By: Money Navigator Research Team
Last Reviewed: 23/01/2026

FACT CHECKED
Quick Summary
A safeguarding account is typically a separate account at a bank (or the Bank of England), or a separate custody arrangement for approved assets, used to hold “relevant funds” that payment/e-money firms must keep separate from their own money.
In day-to-day operations, the provider usually instructs movements in and out of those safeguarding arrangements to execute payments, but the bank/custodian can still refuse or block instructions (for example, where its own controls require it).
In a failure scenario, control commonly shifts to an insolvency office-holder, and access can be delayed by reconciliation and verification steps.
This article is educational and not financial advice.
What a “safeguarding account” is in real life
The FCA describes safeguarding as a set of requirements for authorised payment institutions and electronic money institutions. In practice, this usually means the firm sets up one or more dedicated accounts/arrangements to keep customer “relevant funds” separate. See the FCA’s overview of safeguarding requirements for payment institutions and e-money institutions for the regulatory framing.
A crucial practical point: safeguarding is not “a feature in the app”. It is the back-end structure – accounts, records, reconciliations, and legal documentation – that determines whether funds are clearly identifiable and separable.
If you want the concept-level definition first, our guide to safeguarding explained sets that baseline. This post focuses on where funds sit and who can move them.
Where safeguarded funds are typically held
The common route: segregation into a separate account at a bank
The FCA’s Payment Services and Electronic Money – Our Approach document explains that one way to safeguard is the segregation method, including the expectation that relevant funds are kept separate and, if still held at the end of the next business day after receipt, deposited in a separate account with an authorised credit institution (or the Bank of England), or invested in approved secure, liquid assets and placed with an authorised custodian.
This is the practical meaning of “safeguarding account” you’ll most often hear: a bank account clearly designated as safeguarding (the FCA also sets expectations about account naming and evidence where naming constraints exist).
An alternative route: insurance or comparable guarantee
The same FCA Approach Document also describes the insurance/comparable guarantee method as an alternative safeguarding route (and that a firm may use a mix, as long as records clearly show which funds are safeguarded by which method).
The underlying legal bases sit in the Payment Services Regulations 2017 and the Electronic Money Regulations 2011.
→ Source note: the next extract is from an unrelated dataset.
"note": "Its own metals are Ga.", "r²SCAN": 1.52, "HSE06": 1.53, "DD-PBE0": 1.57, "HISS": 1.65, "HSE06, relaxed": 1.54}, {"member": "cell 3, site 104", "note": "Its own metals are Ga.", "r²SCAN": 0.45, "HSE06": 0.46, "DD-PBE0": 0.46, "HISS": 0.47, "HSE06, relaxed": 0.46}, {"member": "cell 3, site 144", "note": "Its own metals are Ga.", "r²SCAN": 0.41, "HSE06": 0.42, "DD-PBE0": 0.43, "HISS": 0.44, "HSE06, relaxed": 0.44}, {"member": "cell 3, site 165", "note": "Its own metals are Ga2.", "r²SCAN": 0.5, "HSE06": 0.5, "DD-PBE0": 0.5, "HISS": 0.5, "HSE06, relaxed": 0.5}, {"member": "cell 4, site 104", "note": "Its own metals are Ga2.", "r²SCAN": 1.89, "HSE06": 1.85, "DD-PBE0": 1.81, "HISS": 1.8, "HSE06, relaxed": 1.85}, {"member": "cell 4, site 168", "note": "Its own metals are Ga.", "r²SCAN": 0.78, "HSE06": 0.75, "DD-PBE0": 0.76, "HISS": 0.82, "HSE06, relaxed": 0.76}, {"member": "cell 4, site 179", "note": "Its own metals are Ga2.", "r²SCAN": 2.09, "HSE06": 2.23, "DD-PBE0": 2.32, "HISS": 2.48, "HSE06, relaxed": 2.23}, {"member": "cell 4, site 93", "note": "Its own metals are Ga.", "r²SCAN": 1.46, "HSE06": 1.48, "DD-PBE0": 1.53, "HISS": 1.68, "HSE06, relaxed": 1.48}, {"member": "cell 5, site 112", "note": "Its own metals are Ga.", "r²SCAN": 0.44, "HSE06": 0.45, "DD-PBE0": 0.49, "HISS": 0.54, "HSE06, relaxed": 0.45}, {"member": "cell 5, site 116", "note": "Its own metals are Ga2.", "r²SCAN": 0.88, "HSE06": 0.95, "DD-PBE0": 1.01, "HISS": 1.13, "HSE06, relaxed": 0.94}, {"member": "cell 5, site 136", "note": "Its own metals are Ga.", "r²SCAN": 0.45, "HSE06": 0.57, "DD-PBE0": 0.68, "HISS": 0.86, "HSE06, relaxed": 0.58}, {"member": "cell 5, site 165", "note": "Its own metals are Ga2.", "r²SCAN": 0.77, "HSE06": 0.7, "DD-PBE0": 0.66, "HISS": 0.6, "HSE06, relaxed": 0.7}, {"member": "cell 6, site 102", "note": "Its own metals are Ga.", "r²SCAN": 0.36, "HSE06": 0.33, "DD-PBE0": 0.37, "HISS": 0.44, "HSE06, relaxed": 0.34}, {"member": "cell 6, site 112", "note": "Its own metals are Ga.", "r²SCAN": 0.38, "HSE06": 0.43, "DD-PBE0": 0.48, "HISS": 0.54, "HSE06, relaxed": 0.44}, {"member": "cell 6, site 126", "note": "Its own metals are Ga.", "r²SCAN": 0.3, "HSE06": 0.34, "DD-PBE0": 0.37, "HISS": 0.44, "HSE06, relaxed": 0.37}, {"member": "cell 6, site 144", "note": "Its own metals are Ga2.", "r²SCAN": 0.93, "HSE06": 0.86, "DD-PBE0": 0.86, "HISS": 0.83, "HSE06, relaxed": 0.87}, {"member": "cell 7, site 131", "note": "Its own metals are Ga2.", "r²SCAN": 1.2, "HSE06": 1.22, "DD-PBE0": 1.25, "HISS": 1.29, "HSE06, relaxed": 1.22}, {"member": "cell 7, site 166", "note":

What “who controls release” means in practice
When people ask “who controls release?”, they usually mean: who can actually move money out of the safeguarding arrangements and who can stop that happening.
Control layer 1: the payment/e-money firm’s operating model
In normal operations, the firm generally has operational control in the sense that it can send payment instructions, move money to facilitate settlement, and pay out to users – because the safeguarding money has to support everyday payment flows.
The firm’s internal controls (authorised signatories, payment approval limits, reconciliation checks) typically determine how those instructions are generated and approved.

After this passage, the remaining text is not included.